■ **WHAT YOU NEED TO DO**
A. Please decide whether each statement agrees with the festival review, answering yes or no and quoting the deciding words: (i) Trumbo won two Academy Awards by using other people as fronts. (ii) Zev sends Max on a revenge mission. (iii) The review calls Remember Atom Egoyan's best film since Ararat.
B. According to the festival review, how many years did Dalton Trumbo spend on the black list?

■ **EXTRACT PROVIDED**
*** Begin section ***
Helen Mirren again, rocking a bird on her head in Trumbo.

Helen Mirren again, rocking a bird on her head in Trumbo.

These are the kind of journalists you’ll meet at a roundtable at TIFF:

The keener: The one who write original questions in advance, doesn’t digress and makes faces when other reporters make silly questions. These are my people.

The slug: The one who doesn’t open his mouth the entire time, but will profit of his/her colleagues work.

The loudmouth: The one who speaks on top of others, often to say something completely obvious.

The rambler: Someone pathologically unable to make a question without a ridiculously long preamble, which often ends in no question.

The “in it for the famous people”: Sample question: “If you were a tree, what kind of tree would you be?” Also “What’s like to work with Russell Crowe?”

The prickly pear: Someone (likely a guy) who thinks his knowledge of film is so vast, no other opinion matters. Could be easily confused with a keener, but the questions are often mediocre.

Trumbo (USA, 2015): As biopics aiming for gold go, Trumbo packs a bigger punch than your average awards chaser. The film chronicles the ten years Dalton Trumbo (Bryan Cranston) spent on the black list, alongside nine other scriptwriters whose livelihood was destroyed because of their affiliation with the communist party.

Not one to roll with the punches, Trumbo fought for his freedom of speech and association against the American Congress, gossip reporter Hedda Hopper, fearful studio heads and the Duke himself, John Wayne. Even at his lowest, Trumbo run a racket of blacklisted writers who worked in secret for a small studio. How good was Trumbo? The man won two Academy Awards using other people as front.

The film is fascinating except for the segment dedicated to the Trumbo family dynamics, way too pedestrian compared to the fight against the powerful forces controlling Hollywood at the time. In his first high profile starring role after Breaking Bad, Bryan Cranston delivers: The man once known as Walter White provides the character with a joie-de-vivre that serves as motivation and source of empathy. Four swans (the prairie dogs have been blacklisted.)

Remember (Canada, 2015): It’s not hard to understand why Remember is Atom Egoyan’s best film since The Sweet Hereafter: Unlike Ararat or the unnecessary Devil’s Knot, Remember deals with a reduced scope. Two aging men with retaliation on their minds.

Residents in an assisted living facility, Zev (Christopher Plummer) and Max (Martin Landau) share a common past: Both were Auschwitz prisoners during WWII and saw their families decimated by the Nazis. Stuck in a wheelchair, Max sends Zev on a revenge mission against the block fuhrer responsible for their deaths.

The assignment faces two stumbling blocks: Zev’s mind has been ravaged by dementia and relies on a letter from Max as reference point (think Memento, but rooted in reality). There are more than one German ex-pats that could be the culprit, and Zev must zigzag across North America to get the right one.
*** End section ***
■ **INFORMATION PROVIDED**
*** Begin section ***
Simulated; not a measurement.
{"formula": "Ba2LaGaS5", "space_group": "P-1", "property": "refractive index and optical absorption", "method": {"name": "r²SCAN+rVV10 by independent particles, moved to HSE06's gap, without excitons, local fields, phonons or spin–orbit coupling", "program": "dft", "known_error": "In our tests on 54 crystals with direct gaps over 1.2 eV, it missed the refractive index measured below the gap by 3% on average, while Abbe numbers were about a quarter too high, and absorption near the edge was often only half the measured."}, "notes": ["r²SCAN+rVV10 misplaces the f levels of La, so the transitions from or to them are unreliable.", "The onsets share the error of HSE06's gap. In our tests on 150 semiconductors to which it gave 1 to 4 eV, HSE06 missed the measured gap by 0.3 eV on average, and was up to about 1 eV too narrow in ionic ones.", "Coordinates of k are in the reciprocal axes of the conventional cell.", "The remaining notes are on the crystal's structure and ground state.", "The gap in r²SCAN+rVV10 is typically 20 to 30% too narrow, by our tests."], "values": {"refractive_index_at_long_wavelengths": 2.25, "electronic_permittivity": 5.05, "refractive_index_at_589_nm": 2.35, "refractive_index_at_589_nm_by_polarisation": {"at 38° from c": 2.33, "at 24° from a": 2.33, "along b": 2.38}, "birefringence_at_long_wavelengths": 0.05, "birefringence_at_589_nm": 0.057, "abbe_number": 17, "onset_of_direct_absorption_at_1_per_μm_eV": 3.71, "onset_above_band_gap_eV": 0.57, "onset_of_direct_absorption_at_10_per_μm_eV": 4.2, "direct_absorption_at_589_nm_per_μm": 0, "efficiency_of_an_ideal_solar_cell_0.5_μm_thick_by_direct_absorption_percent": 0.6}, "structure": {"cell": {"a": 7.063, "b": 8.651, "c": 9.284, "alpha": 104.33, "beta": 102.83, "gamma": 108.19}, "sites": [["Ba", "2i", 0.1314, 0.4761, 0.2994], ["Ba", "2i", 0.1744, 0.9946, 0.3028], ["La", "2i", 0.4925, 0.2317, 0.9945], ["Ga", "2i", 0.3006, 0.3681, 0.6823], ["S", "2i", -0.0093, 0.2366, 0.4912], ["S", "2i", 0.1952, 0.9045, 0.9482], ["S", "2i", 0.2, 0.4014, 0.9094], ["S", "2i", 0.4788, 0.6383, 0.6822], ["S", "2i", 0.4893, 0.1959, 0.6761]], "relaxed_in": "r²SCAN+rVV10", "starting_structure": "a guess, made by putting other elements into another crystal's structure, and relaxing or resizing it with learned potentials"}, "ground_state": {"method": "r²SCAN+rVV10", "program": "dft", "energy_above_hull_meV_per_atom": 12, "magnetic_order": "none"}, "notes_on_the_results": {"notes": ["Every transition is moved up by 0.58 eV, which makes the least direct gap 3.31 eV, as in HSE06. The band gap in HSE06 is 3.14 eV, and without phonons nothing is absorbed between the two.", "The transition across r²SCAN+rVV10's least direct gap, at a point near k = (−0.51, 0.03, 0.4), is weak: its Kane energy 2|p|²/m is 0.01 eV, as a mean over polarisations. The first transition at that point whose mean Kane energy is 1 eV or more lies 1.85 eV higher.", "Direct absorption that is under 1 per μm, but can still matter in a thick piece, begins at the least direct gap of 3.31 eV.", "Some polarisation reaches 1 per μm at 3.66 eV, and at 3.87 eV all of them do, a spread of 0.21 eV. The first polarisation lies at 39° from b and the last at 15° from c, 62° apart.", "Up to 10 eV, the mean ε₂, smoothed, has a peak of 9.5 at 7.3 eV.", "Sunlight (AM1.5G) offers 1.2 mA/cm² above the band gap of 3.14 eV, of which a film 500 nm thick on a mirror, with no reflection at its front, absorbs 0.3 by direct transitions. With only the radiative loss of a perfect absorber with that gap, a film's efficiency would be 0.6%.", "The remaining notes are on the crystal's structure and ground state.", "The crystal lies 12 meV per atom above another structure of this formula, one from our own calculations in space group Ima2."]}, "run_times": {"this_property": ["HSE06 single point with band energies (18 atoms, 24 k-points, bands at 5 k-points): 28 s on 32 vCPUs (AMD EPYC).", "r²SCAN+rVV10 single point with independent-particle optics, 2 runs (18 atoms, 36 k-points): 23 s (1 k-point for the optics, 82 empty bands) and 5.0 min (132 empty bands) on 16 vCPUs (AMD EPYC).", "Together these used 1.7 vCPU-hours."]}}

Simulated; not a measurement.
{"material": "amorphous Si₈₃Al₁₂Ta₅ oxide", "family": "silicate, aluminate and oxynitride glasses", "design": {"Al": 12, "Mg": 0, "Sr": 0, "La": 0, "Y": 0, "Sc": 0, "Ta": 5, "Ti": 0, "nitrogen": 0}, "nominal_atomic_percent": {"Si": 27.99, "Al": 4.05, "Ta": 1.69, "O": 66.27}, "method": "One small cell of this glass, which a learned potential quenched from the melt. r²SCAN in the DFT code relaxed the atoms without spin, in a cell whose volume the potential had set, and HSE06 was run on the result. A gap lies between a cell's highest filled and lowest empty levels at Γ, so tail and defect states count. The formation energy is from the elements' crystals and O₂ and N₂ molecules, with no correction. The quench is many orders of magnitude faster than any real melt's, and the glass has no hydrogen or pores, so a deposited film may be denser or lighter. This composition may crystallise or unmix when it is really melted.", "check_against_measurements": "None of these values has been checked against measurements.", "atoms_in_the_cell": {"Al": 3, "O": 53, "Si": 23, "Ta": 1}, "shows_crystalline_order": false, "formation_energy_ev_per_atom": -2.916, "r2scan_gap_ev": 4.131, "hse06_gap_ev": 5.37, "relaxation": {"converged": true, "steps": 7, "energy_change_ev": -0.093, "largest_force_left_ev_per_angstrom": 0.06}, "structure_from_the_learned_potential": {"cubic_cell_side_angstrom": 10.711, "positions_angstrom": {"Al": [[4.563, 7.677, 1.446], [4.415, 6.88, 6.357], [10.655, 8.29, 0.766]], "O": [[8.184, 1.037, 7.756], [8.451, 7.692, 3.213], [3.277, 4.5, 2.971], [9.345, 9.282, 6.686], [4.183, 6.904, 10.685], [0.417, 0.864, 4.446], [3.522, 6.007, 5.185], [0.045, 0.715, 7.074], [7.143, 10.64, 1.056], [8.68, 0.787, 5.429], [4.874, 8.399, 5.715], [3.226, 2.043, 3.904], [9.495, 3.49, 1.452], [9.803, 5.3, 3.427], [2.911, 0.603, 10.257], [5.796, 5.426, 6.81], [9.039, 3.415, 7.158], [0.965, 3.392, 3.003], [9.154, 9.269, 0.955], [6.433, 9.829, 7.167], [6.9, 3.001, 5.909], [6.041, 8.734, 1.678], [4.555, 6.734, 2.84], [8.937, 0.058, 3.057], [0.133, 7.462, 2.288], [6.586, 2.845, 8.412], [4.933, 0.851, 1.122], [4.355, 3.033, 6.082], [5.599, 9.743, 9.805], [2.803, 2.48, 1.372], [4.579, 2.803, 10.139], [3.877, 9.331, 1.004], [10.337, 7.409, 4.992], [5.895, 5.055, 9.509], [8.076, 5.574, 8.195], [9.29, 3.643, 9.676], [5.539, 4.682, 4.323], [10.658, 5.288, 8.236], [9.322, 2.681, 3.823], [7.114, 3.091, 0.262], [6.572, 7.575, 8.517], [0.529, 7.647, 7.516], [6.723, 9.66, 4.345], [2.473, 1.103, 6.176], [8.061, 9.735, 9.339], [1.15, 9.454, 5.766], [2.895, 8.81, 9.336], [1.222, 9.451, 0.569], [4.091, 6.866, 8.02], [10.363, 7.325, 10.049], [9.077, 1.223, 0.006], [1.969, 6.344, 9.382], [4.877, 0.443, 5.415]], "Si": [[8.732, 2.823, 0.215], [3.786, 1.65, 5.385], [9.919, 6.934, 3.476], [9.22, 0.202, 6.836], [6.652, 9.204, 8.662], [6.514, 5.956, 8.305], [1.088, 0.37, 5.856], [10.684, 8.408, 6.227], [9.285, 4.5, 8.326], [5.644, 4.016, 5.795], [8.449, 10.436, 0.049], [7.683, 2.509, 7.258], [3.327, 7.216, 9.371], [0.489, 6.696, 8.84], [10.105, 3.781, 2.923], [2.641, 9.748, 10.633], [3.79, 1.721, 0.359], [2.546, 3.085, 2.844], [5.53, 10.095, 0.707], [6.023, 3.448, 9.804], [5.702, 9.761, 5.683], [9.545, 1.127, 4.127], [4.196, 5.52, 3.804]], "Ta": [[7.698, 9.348, 2.768]]}}, "structure_relaxed_by_dft": {"cubic_cell_side_angstrom": 10.711, "positions_angstrom": {"Al": [[4.53, 7.68, 1.481], [4.366, 6.898, 6.367], [10.658, 8.299, 0.761]], "O": [[8.189, 1.029, 7.75], [8.483, 7.734, 3.2], [3.264, 4.525, 2.986], [9.346, 9.294, 6.635], [4.164, 6.92, 10.709], [0.408, 0.842, 4.447], [3.49, 5.998, 5.212], [0.048, 0.708, 7.055], [7.136, 10.606, 1.048], [8.673, 0.826, 5.428], [4.864, 8.397, 5.686], [3.233, 2.052, 3.904], [9.509, 3.471, 1.437], [9.81, 5.302, 3.39], [2.908, 0.624, 10.265], [5.765, 5.423, 6.829], [9.077, 3.392, 7.151], [0.975, 3.382, 2.977], [9.16, 9.281, 0.964], [6.399, 9.815, 7.19], [6.906, 3.021, 5.927], [6.007, 8.743, 1.722], [4.556, 6.756, 2.89], [8.929, 0.066, 3.068], [0.164, 7.446, 2.267], [6.632, 2.863, 8.419], [4.95, 0.856, 1.111], [4.358, 3.017, 6.084], [5.592, 9.701, 9.821], [2.849, 2.506, 1.37], [4.594, 2.796, 10.12], [3.857, 9.347, 1.006], [10.346, 7.402, 4.97], [5.921, 5.05, 9.528], [8.077, 5.544, 8.151], [9.259, 3.648, 9.666], [5.523, 4.684, 4.344], [10.663, 5.285, 8.247], [9.336, 2.695, 3.814], [7.109, 3.064, 0.277], [6.592, 7.549, 8.517], [0.505, 7.644, 7.512], [6.741, 9.653, 4.369], [2.494, 1.056, 6.162], [8.057, 9.709, 9.346], [1.155, 9.435, 5.759], [2.866, 8.825, 9.348], [1.212, 9.476, 0.579], [4.081, 6.926, 8.031], [10.362, 7.341, 10.044], [9.063, 1.21, 10.693], [1.961, 6.361, 9.382], [4.896, 0.445, 5.408]], "Si": [[8.727, 2.812, 0.202], [3.785, 1.648, 5.381], [9.952, 6.933, 3.454], [9.228, 0.206, 6.817], [6.644, 9.177, 8.679], [6.526, 5.934, 8.305], [1.093, 0.346, 5.851], [10.685, 8.399, 6.212], [9.299, 4.491, 8.308], [5.634, 4.013, 5.809], [8.442, 10.425, 0.05], [7.711, 2.515, 7.254], [3.309, 7.241, 9.387], [0.483, 6.7, 8.839], [10.119, 3.779, 2.899], [2.618, 9.771, 10.63], [3.809, 1.724, 0.353], [2.563, 3.097, 2.841], [5.494, 10.075, 0.721], [6.043, 3.441, 9.809], [5.696, 9.752, 5.69], [9.552, 1.14, 4.124], [4.182, 5.53, 3.835]], "Ta": [[7.693, 9.362, 2.768]]}}, "run_times": ["a learned potential's quench at 7 K/ps in LAMMPS, 4 melts to a run, 4 runs (398 to 403 atoms): 5,399 to 5,579 s each on 4 vCPUs (AMD EPYC).", "a learned potential's quench of 6 small cells in LAMMPS (80 atoms): 323 s on 4 vCPUs (AMD EPYC).", "r²SCAN relaxation, 6 runs (80 atoms): 31 to 54 s each on 16 vCPUs (AMD EPYC).", "r²SCAN single point, 6 runs (80 atoms): 6 to 23 s each on 16 vCPUs (AMD EPYC, Intel Xeon).", "HSE06 single point, 6 runs (80 atoms): 21 to 24 s each on 16 vCPUs (AMD EPYC, Intel Xeon)."]}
*** End section ***
■ **ANSWERS PROVIDED**
A.
(i) Yes: "The man won two Academy Awards using other people as front."
(ii) No: "Stuck in a wheelchair, Max sends Zev on a revenge mission against the block fuhrer responsible for their deaths."
(iii) No: "Remember is Atom Egoyan’s best film since The Sweet Hereafter"

B. Ten years.